Today was the first day for me voting in my new hometown, or the island as we islanders like to refer to it. A new polling place, new mayoral canditates—none of which rang a bell—and new voting machines, ones that, ironically, seemed quaintly pastoral as if from a time gone by. My friendly poll worker told me there were no hard drives, no hanging chads, no blurry touch screens and none of those pesky Diebold Voting Machines any Rubrics Cuber could hack in about five seconds. Just pencil and ink this time around. Standing alone at my voting booth, I almost felt a pang of nostalgia for those earlier Rube Goldbergian contraptions that took up so much space. There was nothing but myself, my cheat sheet and a couple of pieces of paper on which I was supposed to fill in the arrows and mark my picks for the best candidates.

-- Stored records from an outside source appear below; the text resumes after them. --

Calculated properties

When the etch step SOCl2(g) → Cl (on 1 Si) + SOCl (on 1 N and 1 Si) (SOCl2 breaking its S-Cl bond) on bare β-Si3N4(0001) (1.50 nm² cell) is calculated with r2SCAN+rVV10 (remark: the surface is metastable, as it has a lower form), the zero-point energy difference, product minus isolated reactants is 0.07 eV. We ran r2SCAN+rVV10 on the reaction Cl* + H* → HCl(g) (recombinative desorption) at neighbouring atoms of two dimers in one row (Si-Cl and Si-H) on H/Si(001)-(2×1) (H on the remaining sites, one Sb at the other end of the first atom's dimer) (hydrogen-free antimony atom, 2.36 nm² lateral cell) and found that its ΔZPE of reaction (to separated products) is -0.08 eV. We ran r2SCAN+rVV10 on the reaction SiH2Cl* → SiHCl* + H* (decomposition of an adsorbed fragment; the group's H moves to a surface Ge atom that is bonded to its site, and its Si atom bonds to a surface Ge atom that is bonded to its site) at neighbouring atoms of two dimers in one row (Ge-SiH2Cl and Ge-Cl) on (001)-(2×1) surface of Ge, clean away from the reaction site (2.56 nm² supercell) (remark: a state with two lone dangling bonds may have a lower, spin-polarized form) and found that its zero-point vibrational contribution to the energy of reaction is -0.02 eV. When the ligand transfer O* + TiF4 → O-TiF3* + F*, which hands F to a top Zn atom (originally bonded to 3 O) on bare wurtzite ZnO(10-10) (1.34 nm² cell) is calculated with r2SCAN+rVV10 (remark: the ligand ends on another atom), the difference in zero-point vibrational energy between the product and the separated reactants is 0.04 eV. When the reaction Si-N + HF → Si-F + H-N of one molecule with one Si-N bond in Hf2Si2O5N2 in the amorphous state (at one 1.78 Å bond picked for a low transition state and for a low product, with the attacked Si bonded to 3 O and 1 N, and the leaving N to 3 Si at angles of 116° and 120° to the bond) is calculated with r2SCAN+rVV10 (remark: a learned potential made the glass; the molecule splits at another bond first), the reaction-energy zero-point correction ΔZPE (free gas and pristine glass as reference) is 0.14 eV. We ran r2SCAN+rVV10 on the reaction AlMe2(OiPr) → AlMe(OiPr)* + Me* (dissociative adsorption) on bare Ru(0001) (1.01 nm² cell) and found that its zero-point vibrational contribution to the energy of reaction, with the separated reactants as the zero of energy and the product as the final state is -0.05 eV. When the reaction Si-N + HBr → Si-Br + H-N of one molecule with one Si-N bond in amorphous SiN:H containing 20 at.% hydrogen (modeled as Si44N62H26) (for one representative 1.74 Å Si–N bond, attacked Si coordinated by 4 N, leaving N by 3 Si, at 116° and 126° to the breaking bond) is calculated with r2SCAN+rVV10 (remark: the glass is a bond-switching model; the molecule splits at another bond first), the reaction-energy zero-point correction ΔZPE (free gas and pristine glass as reference) is 0.16 eV. When the reaction SiH3* → SiH2* + H* (further dissociation; following SiH4 → SiH3* + H*; the grafted Si is bonded to three Ir of the surface) on bare Ir(111) surface (1.02 nm² supercell) is calculated with r2SCAN+rVV10 (remark: a ligand had already left the adsorbed group, unlike in the equation; the starting fragment isn't quite the equation's), the zero-point vibrational contribution to the energy of reaction is -0.05 eV. We ran r2SCAN+rVV10 on the etch step H(g) → H (on the site's own Si), with the surface's Ge-Si parted (the first reaction of H• near the Si-Si dimer bond of (*Ge)2(*SiH)SiH; Ge in place of two of the site's Si neighbours) on Si(100)-(2×1), with one H on each dimer atom (1.18 nm² cell) and found that its difference in zero-point vibrational energy between the product and the separated reactants is 0.20 eV. We ran r2SCAN+rVV10 on the reaction O-Zr(NMe2)3* + H → O-Zr(NMe2)2* + HNMe2 (ligand's removal by a hydrogen atom; following O-H* + Zr(NMe2)4 → O-Zr(NMe2)3* + HNMe2; the grafted Zr is bonded to one O and one OH of the surface) on alpha-cristobalite SiO2 (101) surface, single silanol coverage 4.9 /nm² (1.63 nm² supercell) (remark: other bonds change too) and found that its change in the reaction energy on including ZPE, for separated reactants going to separated products is 0.31 eV. When the reaction CH3* + H* → CH4(g) (recombinative desorption) at neighbouring atoms of two dimers in one row (Ge-CH3 and Ge-H) on 2×1-reconstructed Si(001), otherwise H-terminated (2.36 nm² supercell) is calculated with r2SCAN+rVV10 (remark: a state with two lone dangling bonds may have a lower, spin-polarized form), the ΔZPE of reaction (to separated products) is 0.02 eV. We ran r2SCAN+rVV10 on the etch step *TaO + *Cl → TaOCl(g) (the Ta is an adatom, and takes Cl from the terrace) on Ta(110) bearing 3.3 terrace Cl per nm² (1.23 nm² supercell) (remark: the open-shell product is less sure) and found that its ΔZPE of reaction with the products at infinite separation is -0.04 eV.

DFT results

| Crystal | Symmetry | System | expt. | Method | Remark | Result |
|---|---|---|---|---|---|---|
| In3Al5P8 | #8 | neutral antisite aluminum on the phosphorus sublattice (AlP) (site 7 of 8), supercell of 32 atoms | - | PBEsol | - | theoretical HOMO-LUMO energy gap ΔEHL 0.000 eV |
| Sn4Se5S3 | #8 | ultrathin sheet, 2-layer | - | SCAN | - | theoretical Eg (direct) 1.088 eV |
| W3Ge2Si4 | #12 | (010) surface plane, 4.6 Å thick film | - | LDA | - | work function 4.9 eV |
| GaAlB2N4 | #156 | (11-20) surface plane, 4.3 Å thick film | - | PET-MAD-S 1.6 (machine-learned potential) | - | specific surface energy 1.3 J/m^2 |
| fcc Ca | #225 | (110) surface plane, 5.8 Å thick film | - | MEAM (force field) | - | specific surface energy 0.5 J/m^2 |
| BiSb3Te6 | #8 | neutral antimony vacancy (VSb) (site 1 of 3), vs. pure elements, 30 atoms/cell | - | PBE+D3(BJ) | - | defect formation enthalpy ΔHf 1.7 eV |
| SnO | Pmn21 | sheet, 4 layers | SnO (P4/nmm): optical gap 4.2 eV (nanostructure, 1 layer, electron energy-loss onset) | r2SCAN+rVV10 | - | theoretical band gap 1.9 eV |
| Hg3STe2 | #156 | - | - | r2SCAN | - | lattice parameter a 4.507 Å; lattice parameter c 11.03 Å |
| WMoS4 | #187 | neutral tungsten self-interstitial (W_i), vs. pure elements, 24 atoms/cell | - | PBE | doubtful: it includes the strain energy of another functional's geometry | defect formation enthalpy ΔHf 3.1 eV |
| L11 CoPt | #166 | - | CoPt (P4/mmm): density 15.5 g/cm³ | PBEsol | - | lattice parameter a 2.668 Å; lattice parameter c 12.71 Å; theoretical density 16.15 g/cm³; avg. NN distance rNN 2.619 Å; min. internuclear distance 2.619 Å |
| Mg2CdZnTe4 | Cm | neutral Te vacancy (next to 3 Mg and 1 Zn), 32-atom cell, from the pure elements | - | AM05 | doubtful: it includes the strain energy of another functional's geometry | defect formation enthalpy ΔHf 3.4 eV |
| TaN | #194 | - | TaN (ε, hexagonal B35): band gap 0 eV (a metal, no gap) | r2SCAN+SOC | - | theoretical band gap 0.0 eV |
| CdZnSiO4 | #24 | neutral oxygen vacancy (VO) (site 1 of 2), vs. pure elements, 28 atoms/cell | - | MACE-MPA-0 (machine-learned potential) | - | defect formation enthalpy ΔHf 4.9 eV |
| 6H-SiC | P63mc | - | band gap 3.0 eV (6H, 300 K, indirect) | HSE06@PBE | - | theoretical max. energy gap near EF 2.933 eV; theoretical HOMO-LUMO energy gap ΔEHL 2.933 eV |
| InTe | #194 | ultrathin sheet, 2-layer | - | r2SCAN+rVV10 | - | hole effective mass (harmonic mean over directions) 2.002 m0 |
| LaNi2As2 | #67 | substitutional zinc on the nickel site (ZnNi) (4-fold site), sublattice concentration 1/12 | - | PBEsol | - | lattice parameter a 5.970 Å; lattice constant b 5.978 Å; lattice parameter c 9.397 Å; ⟨d⟩ from the doped site to its 4 NNs 2.516 Å; ΔV/V (per-atom volumes) 1.092 % |
| MgZn2O3 | P3m1 | (11-20) surface, 9.7 Å film | - | PBE+D3(BJ) | - | electron affinity 4.1 eV |
| rock-salt ZrN | - | (001) surface plane, 13.8 Å thick film | ZrN (Fm-3m): work function 3.9 eV | r2SCAN | - | work function 2.2 eV |
| SnGeO2 | #129 | - | - | rVV10 | - | lattice parameter a 3.778 Å; lattice parameter c 9.430 Å |
| WSSe | R3m | sheet, 1 layer | WSSe (alloy, P63/mmc): optical gap 1.77 eV (1 layer, micro-photoluminescence peak) | HSE06@PBE | - | theoretical Eg (direct) 2.354 eV |
| ZrTi3Si4 | Pm | Hf substituting for Zr, 1 in 4 | - | LAK | doubtful: it includes the strain energy of another functional's geometry | substitutional energy 0.2 eV |
| LaCuOSe | #129 | - | volume 18.19 Å³/atom (diffraction) | SevenNet-l3i5+D3(BJ) (machine-learned potential) | - | mean atomic volume 18 Å³/atom |
| GeSSe | #9 | substitutional gallium on the germanium site (GaGe), with 12.5% gallium | - | PBE | - | lattice parameter a 8.233 Å; lattice constant b 8.192 Å; lattice parameter c 6.180 Å; ⟨d⟩ from the doped site to its 4 NNs 2.386 Å; ΔV/V (per-atom volumes) -2.012 % |
| KIn3 | Fm-3m | (110) surface, 8.0 Å film | - | PBE | - | work function 2.9 eV |
| Si2CO2 | #119 | ultrathin sheet, 2-layer | - | revPBE+D3(BJ) | - | electron affinity 4.3 eV |
| Zn4SnSiO8 | #216 | - | - | MACE-MPA-0+D3(BJ) (machine-learned potential) | - | arithmetic mean of the Voigt and Reuss shear moduli 46.84 GPa; VRH Young's modulus 128.6 GPa; single-crystal elastic constant C11 206.1 GPa; single-crystal elastic constant C12 149.3 GPa; single-crystal elastic constant C44 65.53 GPa; maximum phonon frequency at Γ (simulation cell) 728.3 cm⁻¹ |
| Fe | - | (001)-oriented slab, thickness ≈ 10 Å, Ru substituted for the outermost Fe | - | LDA | - | work function 5.0 eV |
| Al3GaO6 | #146 | - | - | SevenNet-0+D3(BJ) (machine-learned potential) | - | mean atomic volume 9 Å³/atom |
| TaWS4 | Cm | - | - | PBE+D3(BJ) | - | mean atomic volume 18 Å³/atom |
| scrutinyite (PbO2) | - | (100) surface plane, 10.1 Å thick film | - | PBEsol | - | valence band maximum below the vacuum level 7.8 eV |
| Ca2WN2 | #12 | - | - | PBE | - | min. internuclear distance 1.884 Å |
| IrNiGeSi | #26 | (010) surface plane, 11.8 Å thick film | - | r2SCAN | doubtful | average DOS within approximately ±0.2 eV of the Fermi level 0.311 states/eV per atom |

I have to admit, my new polling place did not quite stir the emotions like my last one. Maybe it was the fact it was not in the basement of an old Baptist Church. Maybe it was the fact that I used to live in a much poorer neighborhood—OK friends, between you and I, we can call it ghetto—where people seemed to remember what it was like to be disenfranchised. Or maybe it was the fact that I voted amongst gas station attendants on their way to work, security guards on their way home from work, and that the polling volunteers were all elderly black women—the chuch-going kind—who worked at a snail's pace. But today, there were none of the tears in my eyes, the swelling up of civic pride, I used to experience on voting day. At a last ditch effort, I called a friend to see if he wanted to watch the poll returns in some working class bar. But alas, all I got was the machine.

I don't care who you vote for—OK, again this may not be factually accurate—but, yes, I think you should vote. It builds character. It generally makes you feel better about yourself much like how you feel after going to the gym. It makes you feel a part of somethig bigger. Is that so bad? Besides what have you got to lose? This is one test that you will never fail.